James,
Thank you for your question.
What you have
probably heard is that the core of a "Neutron Star" is so dense that
even a small amount, like a few teaspoons full, weighs about a billion
tons. This is actually true!
As you probably know, normal
matter (like people, trees and rocks) is made of atoms. Even though
atoms are very small, they have an even smaller thing inside them
called a nucleus. The nucleus inside an atom is so small that if you
made a model of an atom that was the size of a house, the nucleus would
still only be the size of a grain of salt. The interesting thing about
the nucleus is that it is where almost all of the weight of an atom is
concentrated.
In a neutron star, all of the atoms have been
squashed together so tightly by the force of gravity that their nuclei
are touching (think of a bag of marbles). Since each of the tiny nuclei
still weighs almost as much as a whole atom normally would, and since
they are very small (meaning lots of them fit in a small space), a
small scoop of a neutron star is extremely heavy.
A neutron
star is what is sometimes left over when a very heavy star explodes.

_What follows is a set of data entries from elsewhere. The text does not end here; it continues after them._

Crystal; Space group; Theory; Total magnetic moment per atom [Bohr magnetons per atom]
CoAl3O6 (cobalt aluminum oxide); P2; ML-r²SCAN; 0.000
MnCo2Al3; P-3m1; ML-r²SCAN; 0.033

Machine-learning estimates for known or invented materials

a-K13Ge15Se72 (at.%) / ML-r²SCAN with HSE06's shift (remark: a learned potential made the glass; this method failed a lab check) / estimated band gap energy by the Tauc method 1.7 eV
a-SiO2–CaO–SrO (48 mol% SiO2, 36 mol% CaO, 16 mol% SrO) / ML-r²SCAN with HSE06's shift (remark: a learned potential made the glass; this method failed a lab check) / estimated band gap energy by the Tauc method 6.1 eV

# Machine-learning estimates for possibly hypothetical materials (not first-principles results)

| Formula | Theory | Remark | Work of separation [J/m²] |
|---|---|---|---|
| film of Ni(111) on MoB2(10−14) | ML-r²SCAN+rVV10 | this method failed a lab check | 4.02 |
| Os(0001) on B-ended HfB2(0001) (aluminium diboride structure) | ML-r²SCAN+rVV10 | this method failed a lab check | 5.27 |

# Neural-network predictions for known or invented materials (not calculations)

When BaCu2GeTe3S (P1) is calculated with ML-r²SCAN+rVV10, the gap slope with pressure is -31 meV/GPa. We ran ML-r²SCAN+rVV10 on the copper zirconium oxide Cu₂ZrO₄ (I4₁/a) and found that its gap slope with pressure is -2 meV/GPa. When the potassium zinc chloride K₂ZnCl₄ (Pnma) is calculated with ML-r²SCAN+rVV10, the gap slope with pressure is 53 meV/GPa. When AlAgIrPdF₁₂ (P-1) is calculated with ML-r²SCAN, the gap slope with pressure is -12 meV/GPa. When the barium actinium gold sulfide BaAcAuS₃ (Cmcm) is calculated with ML-r²SCAN+rVV10, the gap slope with pressure is 15 meV/GPa. When Ca₂N₂Te (C2/c) is calculated with ML-r²SCAN, the gap slope with pressure is -13 meV/GPa. We ran ML-r²SCAN on Rb2PdF6 (P63mc) and found that its gap slope with pressure is -6 meV/GPa. We ran ML-r²SCAN on Na₃P(SeO₃)₃ (Ama2) and found that its gap slope with pressure is 8 meV/GPa. We ran ML-r²SCAN on CuCeO3 (P-1) and found that its gap slope with pressure is -6 meV/GPa. We ran ML-r²SCAN+rVV10 on C₁₆H₂₀Co₃N₁₄O₁₂ (P-1) and found that its gap slope with pressure is -15 meV/GPa. When LiSiF₆ (P-1) is calculated with ML-r²SCAN, the gap slope with pressure is 0 meV/GPa. When the calcium manganese sulfide CaMnS₂ (Cm) is calculated with ML-r²SCAN+rVV10, the gap slope with pressure is -72 meV/GPa.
ML-r²SCAN+rVV10 gives W3Se3SO2 (C2/c) a magnetization M of 0.000 μB per atom.
ML-r²SCAN+rVV10 predicts that LaSb3Te6 (R-3m) (at 300 K) has a volumetric heat capacity at constant volume of 1.17 MJ/(m³ K).
ML-r²SCAN predicts that LaV₂Ga₂₀ (Fd3̄m) has a reflectance at 450 nm of 67.3 %.
ML-r²SCAN + SOC gives C₆H₉O₉As₃ (P1̄) a linear spin-splitting coefficient of the conduction band of 0.0000 eV Å.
According to ML-r2SCAN, Ga2S3 (space group I41/amd) has a mean linear thermal expansion at 300 K of 11.0 ppm/K.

Values estimated by a neural network for materials that may not exist (not first-principles results):

ML-r²SCAN predicts that the (100) surface of Mg2SiTe4 [Pnma] has an ionization potential of 5.7 eV.
ML-r2SCAN+rVV10 predicts that a Pb(111)/KCl(110) (rock salt structure) stack (remark: this method failed a lab check) has a work of separation of 0.2 J/m².
ML-r²SCAN predicts that a (110)-oriented surface of NdAlGe [I41md] has a surface energy of 1.1 J/m².
ML-HSE06 gives Li substituting for Zn (LiZn) in ordered Mg0.75Zn0.25O [P-43m] (remark: further charges may be stable) a transition level above valence band (0/-1) of 1.1 eV.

Values estimated by a neural network for real and hypothetical materials (not simulated directly):

ML-r2SCAN run on CuAl2SnS6 (space group C2/c) finished: plasma frequency ωp = 1.10 eV
ML-r2SCAN run on YPdP (space group P-6m2, no. 187) finished: plasma frequency ωp = 3.78 eV
ML-r2SCAN run on In13Co4SiPd3 (space group Aea2, no. 41) finished: plasma frequency ωp = 2.59 eV
ML-r2SCAN run on Ti4WIr5 (space group P4/mmm, no. 123) finished: plasma frequency ωp = 5.52 eV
crystalline Al3VN4 on amorphous Al2O3 by ML-r²SCAN (remark: a learned potential made the glass) -> unrelaxed work of separation 1.78 J/m²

NaB3 in P4/mbm was studied in an ML model of an optimally tuned hybrid, where its estimated bandgap equals 1.77 eV.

This explosion is called a Supernova, which you may have heard about
also. Below is a nice picture of a neutron star inside the gassy
looking remnants of a supernova called Puppis A. This is from a very
interesting NASA website you can find at:
http://lheawww.gsfc.nasa.gov/users/jonathan/snr_group/Puppis_A.html)
A
Red Giant is what our own Sun will become one day a very long time from
now (a few billion years). When this happens it will swell up and get
so large that the orbit of the earth will actually be inside the sun!

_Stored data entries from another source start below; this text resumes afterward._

# ML estimates for known or invented materials (not calculations)

ML-r2SCAN predicts that YAg on Si(001) has an interfacial energy of -0.45 J/m2.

1L PbI2/Pt3Sn(111) interface
functional: ML-r2SCAN+rVV10 with HSE06 band edges
remark: this method failed a lab check
electron barrier height: 0.6 eV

Values estimated by a neural network for possibly hypothetical materials

monoclinic Ge(TeO3)2(011) slab (P21/c)
functional: an ML model of the study of adsorption in HSE06+D4 (starting from r2SCAN's structures)
H2O adsorption energy (HSE06+D4): -1.02 eV

orthorhombic HgZnO2 (Pna21)
functional: ML-DFT-r2SCAN
me*: 0.166 m₀

trigonal Ba2CdS3 (P-3m1)
functional: ML-DFT-HSE06
ε_inf: 5.18

monoclinic In2S3 (Cc), S_{i}
functional: ML-r2SCAN with HSE06 band edges
remark: further charges may be stable
E(+/0) - E_VBM: 0.64 eV

trigonal KAu3Se2 (P-3m1)
functional: ML-r2SCAN+rVV10
hole mass: 0.48 m₀

amorphous Lu76Zr17Ti7 oxynitride with 15% N
functional: ML-r2SCAN with HSE06's shift
remark: a learned potential made the glass; this method failed a lab check
predicted Tauc-plot optical bandgap: 3.71 eV

tetragonal Sr2CrO4 (I4/mmm)
functional: ML-DFT-r2SCAN
shear modulus: 80 GPa

monoclinic Sc2S3 (P21/m)
functional: ML-DFT-HSE06
predicted band gap: 2.15 eV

Machine-learning estimates for materials that may not exist (not calculations)

ML-r2SCAN+rVV10 with HSE06 band edges run on MgZn2Se3 [Cc], Zn on Se's site (remark: further charges may be stable) finished: transition level ε(+1/0) measured from the VBM = 1.7 eV
ML-DFT (r2SCAN) run on Se₂As₃Sb [No. 5] finished: isotopically pure average lattice thermal conductivity at room temperature (r2SCAN, BTE) = 2.4 W/(m K)
ML-DFT (r2SCAN) run on CsCa2SiN3 [P42/mnm] finished: high-frequency dielectric constant ε∞ (r2SCAN) = 4.8
ML-DD-RSH-CAM run on WZrCaO₆ [No. 163], Mg_Zr (remark: further charges may be stable) finished: transition level ε(0/−1) measured from the VBM = 2.4 eV
ML-DFT (r2SCAN) run on YIr on β-Ga2O3(-201) finished: interfacial energy per unit area (γ_int) = -2.3 J/m2
ML-r2SCAN+rVV10 with HSE06 band edges run on interface between Tl(0001) and ZnAl₂O₄(001) (spinel structure) finished: Schottky barrier height for electrons = 2.1 eV
ML-r2SCAN with HSE06 band edges run on Sc2Cu2As2WO13 [P21], W on Sc's site (remark: further charges may be stable) finished: transition level ε(+1/0) measured from the VBM = 2.9 eV
ML-r2SCAN+rVV10 run on interface between Pd(001) and TiC(110) (rock salt structure) (remark: this method failed a lab check) finished: work of separation = 4.5 J/m2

Since the sun will still weigh about as much in the future as it does
now, but it will be taking up much more space, it's weight will have to
be very spread out. A spoon-full of material taken from a red giant
(except at it's very center) will not be heavy at all, weighing much
less than a small grain of salt.
If you waited many more
millions of years after our sun has become a red giant you would see a
white dwarf. A white dwarf more or less what was hiding in the center
of the red giant all the time but was covered by it's huge red
"atmosphere". A white dwarf is much more tightly packed than a red
giant, but is not as tightly packed as a neutron star. A teaspoon of
material from a white dwarf would weigh about one ton or so.